Many readers submitted a piece from the Boston Globe this weekend about the ordination of women claiming to be Roman Catholic priests. Some said the story was horrific. Others said it was fantastic. Turns out there were two stories. The first is not so good. Reporter Michael Paulson's piece was headlined in the manner to which we've become, sadly, accustomed with these stories:
3 women to be ordained Catholic priests in Boston Excommunication automatic, church warns
The subhead is fine and good. The main headline has problems. Will these women be ordained Catholic priests or does a group claim that they will be ordained Catholic priests? The lede compounds the problem:
Three aspiring Catholic priests will be anointed and prayed over this weekend in an ordination liturgy that will resemble the traditional in most ways but one: The three being ordained are women.
It isn't until the 9th paragraph that we're told that the ordinations are being done by Roman Catholic Womenpriests. And the article, while mentioning that actual Roman Catholic officials oppose the ordinations, doesn't do a good job of explaining that such ordinations are not considered valid, licit, legal, etc. So, for instance, we get one-sided perspective such as this:
"We're part of a prophetic tradition of disobeying an unjust law," said Gabriella Velardi Ward, a 61-year-old Staten Island architect with two children and five grandchildren, who will be ordained along with Gloria Carpeneto of Baltimore and Mary Ann McCarthy Schoettly of Newton, N.J.
Ward said she has wanted to be a priest since age 5, and that she actively considered becoming a nun before deciding that the priesthood was her calling because she wants to be able to celebrate Catholic sacraments.
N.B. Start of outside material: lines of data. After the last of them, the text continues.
Simulation summary

amorphous Si3N4 with 4.3 F and 4.3 NH per nm², etch step (*N)3SiF + HF(g) + HF(g) → (*N)2SiF2 + *NH + HF(g) (HF breaking the Si-N back bond, with a second HF as the proton's relay), at the Si that starts bonded to F at 1.58, N at 1.73, N at 1.77 and N at 1.80 Å, whose 1.80 Å bond breaks, 1.16 nm² cell | HSE06-D3(BJ)//r2SCAN+rVV10 (remark: its edge-sharing tetrahedra may be unusually reactive; one patch of a glass that a learned potential made; one site of one small amorphous model; the surface is metastable, as it has a lower form) | calculated thin-slab E_gap incl. surface states after reaction and desorption of any volatile product: 5.05 eV | E_HOMO of the reacted slab (E_vac = 0, any gas product removed): -6.97 eV | lowest unoccupied energy level of the slab relative to vacuum after the reaction step and removal of any gaseous product: -1.92 eV
Pd(111) with one Pd atom 2.3 Å below the surface replaced by C, carbon relaxes away from the ideal site | rev-vdW-DF2 (remark: this method missed its lab check on pure metals) | substitutional incorporation energy (C supplied by gaseous CH₄ minus 2 H₂, displaced Pd going to crystalline Pd): 2.36 eV | segregation energy E_seg with respect to the same type of site at a depth of 4.5 Å (negative if this site is favoured): -0.36 eV
wurtzite Al0.75Sc0.25N with Ca on 4.17% of the cation sites and O on 4.17% of the anion sites, stress-free, one quasi-random Al34Sc12Ca2N46O2 cell | HSE06 (remark: this method missed its lab check) | calculated bandgap (counting any defect levels): 4.44 eV
amorphous InGaZnO4 (cooled at 3 K/ps), Zn atom (bonded to 5 O at 1.97 to 2.28 Å), defect-free, quenched sample 3 | r2SCAN with semicore states (remark: such values missed their lab check; a learned potential made the glass) | QCC C_Q for Zn-67: 18.8 MHz
gas-phase reaction Si(NMe2)3(NEt2) → Si(NMe2)3 + NEt2 | r2SCAN-D4//PBE0-D3(BJ) (remark: not checked against measurements) | BDE at 298 K: 367.1 kJ/mol
initially bare MgO(100), after adsorbing 8.5 HBr per nm², 1.41 nm² cell | r2SCAN+rVV10 (remark: a rebuilt layer, which a real surface needn't reach) | E_VBM − E_vac for the upper half of the slab: -7.82 eV | lowest empty level of the top half of the slab, measured from vacuum: -2.74 eV
an adlayer of atomic Br on Si-terminated hexagonal MoSi2(10-11), 1.07 nm² cell | rev-vdW-DF2 (remark: the surface itself rearranges) | Φ at 7.5 adsorbates per nm²: 5.25 eV | average net Bader charge on each adsorbate at 7.5 nm^-2: -0.55 e | Φ at 8.4 adsorbates per nm²: 5.29 eV | average net Bader charge on each adsorbate at 8.4 nm^-2: -0.56 e
gas-phase dissociative electron attachment e⁻ + SiMe(OMe)3 → SiMe(OMe)2⁻ + OCH3 | r2SCAN-D4//ωB97X-D3(BJ) (remark: not checked against measurements) | thermodynamic threshold (T = 0 K): 3.95 eV
metal-ferroelectric-metal stack of (001)-oriented P4mm PbTiO₃ and Ir(001) electrodes at zero bias, 17 cation planes thick, ending in PbO, fcc Ir strained to fit the film, abrupt single-domain model | PBEsol with a finer k-mesh on r2SCAN+rVV10 geometries (remark: the same calculation in r2SCAN+rVV10 missed its lab check; includes any change in the interface's bonding) | change in electron Schottky barrier height on polarization reversal (P away from minus toward the electrode): -0.20 eV
HF₂⁻-induced splitting of Si(OH)₃-OSiH₃ (SiO₂ model cluster) at its Si–O bond under aqueous conditions, plus 3 explicit H2O, etchant conc. 1 M, proceeding associatively | r2SCAN-D4/SMD//B3LYP-D4 (remark: this method missed its lab check) | Gibbs free energy of the reactant complex relative to the separated reactants at 25 °C: 1.5 kJ/mol | Gibbs free energy of the first transition state (Si-F bond formation and H transfer) relative to the separated reactants at 25 °C: 34.6 kJ/mol | ΔG of the adduct intermediate with respect to the separate reactants at 25 °C: 24.8 kJ/mol | ΔG(separated reactants → TS2) for Si–O bond cleavage with transfer of hydrogen at 25 °C: 34.9 kJ/mol | Gibbs energy ΔG of the post-reactive complex relative to the reactants at infinite separation (25 °C): -4.6 kJ/mol
the gas-phase reaction Ni(dmamp)2 + NH3 → Ni(NH2)(dmamp) + Hdmamp, dmamp: 1-dimethylamino-2-methyl-2-propoxo | transition-state theory on r2SCAN-D4//PBE0-D3(BJ) (remark: not checked against measurements; the saddle lies below the separated products; a ground state's spin is unsure; the program warned about an electronic state; the products need a change of spin; the barrier from the reactants' complex may be much higher) | log10 of the pseudo-first-order rate coefficient (s⁻¹) at 200 °C under 100 Pa of the co-reactant: -6.4 | log10 of the pseudo-first-order rate coefficient (s⁻¹) at 300 °C under 100 Pa of the co-reactant: -4.8 | log10 of the pseudo-first-order rate coefficient (s⁻¹) at 400 °C under 100 Pa of the co-reactant: -3.7
aqueous conversion of [Co(C2O4)(H2O)4]⁺ (octahedral, singlet, ligand bound by 2 carboxyl O) to [Co(C2HO4)(OH)(H2O)3]⁺ (octahedral, quintet, ligand bound by 2 carboxyl O, protonated at carboxyl O), balanced by liquid water; ligand, in any protonation state: oxalate | LC-ωPBE-D3(BJ)/SMD//B3LYP-D4 with no outer waters (remark: not checked against measurements) | standard free energy change ΔG° at 25 °C: 47.8 kJ/mol
CH₄ adsorbed on the Co(0001) surface | rev-vdW-DF2 | change in zero-point energy upon adsorption: 0.02 eV | Bader charge on the adsorbate (net): -0.02 e | adsorbate-induced work function change, one adsorbate per 0.85 nm²: -0.11 eV | highest adsorbate normal-mode frequency (harmonic approximation): 3051 1/cm
planar-constrained hexagonal h-Al₀.₇₅Sc₀.₂₅N with 12.5% of the cations replaced by La, unstressed, disorder represented by a single Al₃₀Sc₁₂La₆N₄₈ quasirandom cell | r2SCAN+rVV10 | effective coordination number of N: 4.0 | mean bond distance of N to its bonded neighbours: 2.023 Å
vacancy-compensated Ni-doped HfO₂ in the antipolar Pbca structure, 6.25% Ni on cation sites, 3.12% V_O on O sites, unstressed, disorder represented by a single Hf₃₀Ni₂O₆₂ quasirandom cell | GGA-PBEsol (remark: not checked against measurements) | E − E_Pca2_1: -8.0 meV per formula unit
O vacancy with added 2 F near the interface of Si4O5N2 on Si(001), 0.3 Å deep in a-Si₄O₅N₂, measured from interface 1 | r²SCAN (remark: one site in one model; not checked against measurements) | binding energy (positive if bound) relative to 2 separate atoms of interstitial F 4.7 Å into the amorphous Si4O5N2 (Fermi level at the VBM of Si): 3.17 eV | binding energy (positive if bound) relative to 2 separate atoms of interstitial F 4.7 Å into the amorphous Si4O5N2 (Fermi level at mid-gap of Si): 2.41 eV | binding energy (positive if bound) relative to 2 separate atoms of interstitial F 4.7 Å into the amorphous Si4O5N2 (Fermi level at the CBM of Si): 1.65 eV
78° asymmetrical (5 1 3)/(-5 2 1) grain boundary of NiSi (MnP structure) | r2SCAN + Landauer transport (remark: this method missed its lab check on pure metals' clean boundaries) | RA: 1.58 fΩ m² | average reflection probability R for electrons incident from the (5 1 3) grain: 49.8 % | average reflection probability R for electrons incident from the (-5 2 1) grain: 48.7 % | areal Landauer conductance: 0.3117 ×10¹⁵ S/m²
product complex for the gas-phase ligand-exchange reaction NbCl₅ + Zn(C₂H₅)₂ → Nb(C₂H₅)Cl₄ + Zn(C₂H₅)Cl, 2S+1 = 1 | r2SCAN-D4//ωB97X-D3(BJ) (remark: not checked against measurements) | H_rel (298 K, separated reactants as zero): -104.6 kJ/mol
amorphous multicomponent oxide with In, Ga and Zn cations in a mole ratio of 5:1:3, O atom (neighbours In at 2.16 Å (which has 4 O), In at 2.17 Å (5 O), In at 2.23 Å (6 O), In at 2.23 Å (6 O); 3.74 Å from the defect) at an O vacancy (charge +1; the missing O was bonded to 4 In; nearest metals In at 2.0 Å, In at 2.3 Å, In at 2.4 Å, In at 2.6 Å and In at 3.7 Å) | LAK on r2SCAN geometries (remark: a learned potential made the glass; it may ionize in a larger cell; this form is never the stable one in HSE06) | l = 0 component of the spin population in the atom's PAW augmentation sphere: 0.004 electrons | p-projected spin density integrated over the atomic PAW sphere: 0.045 electrons
a shorted capacitor of polar (Pca21) Hf0.5Zr0.5O2 (111) between Ru(0001) electrodes, 6 cation planes thick, ordered alloy, hcp Ru strained to fit the film, abrupt single-domain model, polarization counted from cubic fluorite, polarized from bottom to top, with one added O atom just above cation plane 5 from the bottom (by its place in the cubic fluorite), one per 45 Å², neutral cell | PBEsol with a finer k-mesh on r2SCAN+rVV10 geometries (remark: not checked against measurements) | formation energy of the added O (relative to O2 at 0 K, uncorrected): 1.14 eV
Si(100)-(2×1), with one OH and one H on each dimer, and every OH on the same side of the row, reaction O-H* + MgCp2 → O-Mg(C5H5)* + CpH (first ligand exchange), 1.18 nm² cell | rev-vdW-DF2//r2SCAN+rVV10 (remark: not checked against measurements) | reaction energy with reactants and products at infinite separation: -0.87 eV | reaction energy ΔE_r before product desorption, referenced to the separated reactants: -0.93 eV | gaseous product desorption energy: 0.06 eV
monoclinic ZrO₂(-111), hydroxylated (4.5 bridging OH per nm²), reaction O-H* + HfCpCl3 → O-Hf(C5H5)Cl2* + HCl (HfCpCl3 = trichloro(cyclopentadienyl)hafnium), 1.33 nm² surface unit cell, gas-phase pressure of 10 Pa | transition-state theory on ωB97M-V//r2SCAN+rVV10 (remark: r2SCAN+rVV10 missed its lab check on sticking probabilities; a higher saddle may lie on the way; an unconfirmed saddle; an upper limit; includes a rearrangement of the surface; with estimated vibrations) | log10(k/s⁻¹) from the adsorbed state at 250 °C: -3.7
conversion of adsorbed CH₃NC(CH₃)O and adsorbed oxygen into adsorbed CH₃C(O)NCH₂ and adsorbed OH on Rh(111) | RPBE//rev-vdW-DF2 (remark: not checked against measurements) | reaction energy at infinite separation of the adsorbed species: 0.43 eV
complexation equilibrium [Sr(H₂O)₉]²⁺ + C₆H₄O₂²⁻ ⇌ [Sr(C₆H₄O₂)(H₂O)₆] + 3 H₂O in water, ligand, in any protonation state: catecholate | PBE0-D3(BJ)/SMD//B3LYP-D4 with 12 explicit outer waters (remark: the same calculation in ωB97M-V/SMD missed its lab check; the method's mean absolute error on like measurements is 2.2 log units) | log K for binding at 25 °C: 9.6
rocksalt yttrium antimonide (Fm-3m, cubic), r2SCAN-relaxed structure | GGA-PBEsol (remark: without dispersion, so weakly bound layers or chains may lie too far apart) | specific Sharvin conductance, (001) plane: 0.130 ×10¹⁵ S/m² | specific Sharvin conductance, (110) plane: 0.134 ×10¹⁵ S/m² | specific Sharvin conductance, (111) plane: 0.137 ×10¹⁵ S/m²
Ga₂O₃ in the amorphous phase, O atom (bonded to 4 Ga at 1.87 to 2.32 Å), quenched sample no. 1, free of defects | LAK on r2SCAN geometries (remark: such values missed their lab check; a learned potential made the glass; the sign means little, as η is near 1) | ¹⁷O quadrupole coupling C_Q (eQV_zz/h): -2.11 MHz
gas-phase dissociation TiCp(NH2) → TiCp + NH2 | B2GP-PLYP-D3(BJ)//ωB97X-D3(BJ) (remark: not checked against measurements; a ground state's spin is unsure) | 0 K bond dissociation energy: 4.25 eV
amorphous multicomponent oxide with In, Ga and Zn cations in a mole ratio of 2:1:1, O atom (bonded to 4 In; 3.60 Å from the defect) at interstitial H (charge +1; as a hydroxyl; nearest metals Zn at 2.5 Å, In at 2.5 Å, In at 2.6 Å, Ga at 2.7 Å and In at 3.1 Å) | r²SCAN (remark: such values missed their lab check; a learned potential made the glass; the sign means little, as η is near 1) | ¹⁷O quadrupole coupling C_Q (eQV_zz/h): -2.42 MHz | EFG asymmetry parameter η: 0.95
gas-phase reaction RhHBr2 → RhBr + HBr | r2SCAN-D4//PBE0-D3(BJ) (remark: not checked against measurements; a ground state's spin is unsure; spin-orbit coupling is treated only roughly; the program warned about an electronic state) | reaction enthalpy at 298 K: 159.5 kJ/mol
c-Ge (Fd-3m) containing 1.4×10²¹ Ga atoms per cm³ on lattice sites (3.12 at.%), periodically doped with neutral impurities, r2SCAN cell parameters from before doping, excluding SOC, CB edge read at the L point | TASK on r2SCAN geometries (remark: the same calculation in HSE06 missed its lab check) | optical band gap widening: 0.927 eV | optical (conductivity) effective mass of holes: 0.296 m0 | unscreened Drude plasma energy: 2.52 eV
SiC (silicon carbide) (F-43m, cubic), H interstitial at the (111) intrinsic stacking fault, q = +1 | r2SCAN (VASP) | hydrogen Bader net charge at the most energetically favourable site within the fault: 0.1 e | minimum H–C separation for the most stable site within the fault: 1.112 Å | Q_Bader(H), far from the fault: 0.1 e | minimum H–C distance far from the fault plane: 1.113 Å
single Ta atom on free-standing monolayer 1H-WSe₂ with a V_WSe6 vacancy complex (one W and its six Se neighbours missing), initial adsorption site, periodic layer of 74 atoms per supercell | r2SCAN+rVV10 | ε_HOMO relative to E_vac on the atom's side: -5.19 eV | LUMO energy relative to the vacuum level on the atom's side: -5.10 eV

"Excommunication or not, I will still be a validly ordained priest and still will be able to serve the people of God," she said.
The women are to be ordained by Dana Reynolds, a California woman who was consecrated as a bishop in Germany in April.
It's not that the Vatican perspective isn't included. It is -- particularly at the end of the article. It's just that the information is presented as if the ceremony will create ordained female Catholic priests who will then be excommunicated from the church. In fact, the organization that ordains these women is not recognized by the Roman Catholic church and their ordinations are essentially considered to be pretend.
To their credit, the Globe later ran a clarification of the headline:
Paulson, the long-time religion reporter who spent more than a few years on the clergy sex abuse scandal story in Boston, published some of the emails he got from readers after the story. Some do a great job of thoughtfully explaining why they think he got the story wrong. Either way, he got a ton of correspondence on the story.
And the discussion with readers seemed to have an effect because the follow-up story corrects some of the problems with the initial account. Here's the new and improved headline:
Group claims to ordain women priests in unsanctioned ceremony
By incorporating the competing claims, the headline is pithier and more accurate. Here's the lede:
Paulson nicely framed the competing arguments as just that -- competing arguments. One group says this, the other group declares that. The separation between Roman Catholic Womenpriests and the Roman Catholic Church was clearly explained. Here, for instance:
But the women who participated in the event, along with the several hundred people who spent nearly three hours in the sweltering, non-air-conditioned Church of the Covenant, said they rejected the excommunications, and believed that the women had been validly ordained. The women were vested with white chasubles and red stoles and greeted with a standing ovation as they were declared to be priests; they then helped preside over a service at which they declared bread and wine to be consecrated and offered what they said was Communion to anyone who wished to receive it.
The ceremony was organized by Roman Catholic Womenpriests, an organization that is not recognized by the Roman Catholic church. Catholic church officials say the women are not Catholic, their ordinations are not real, and any sacraments they attempt to celebrate, including today's Eucharist, are invalid.
Paulson gives the Womenpriests' argument about why the ordinations are legitimate as well as some retorts from Catholics in Boston. Take this colorful quote from C.J. Doyle of the Catholic Action League of Massachusetts -- one of many that Paulson found for his followup:
"One must not only be a male to be a Catholic priest, one must be a Catholic,'' Doyle said. "The performers in this theater of propaganda are neither. These women ought to have the intellectual honesty to admit that they left the Catholic Church some time ago. Whatever publicity value today's exercise has, it must be measured against both the manifest fraudulence and the irredeemable hopelessness of their cause."
The followup is long, meaty and interesting. Just the kind of story that's nice to read on the religion beat. The Associated Press' Steve LeBlanc also had a fantastic report on the events in Boston. The headline doesn't take sides on the ordination. Early on he notes that the ordinations are not officially sanctioned. He explains the process of excommunication and puts it in context of Roman Catholic doctrine on the priesthood. My favorite part was the last line, which explained what happens to people who are excommunicated and how the penalty can be lifted.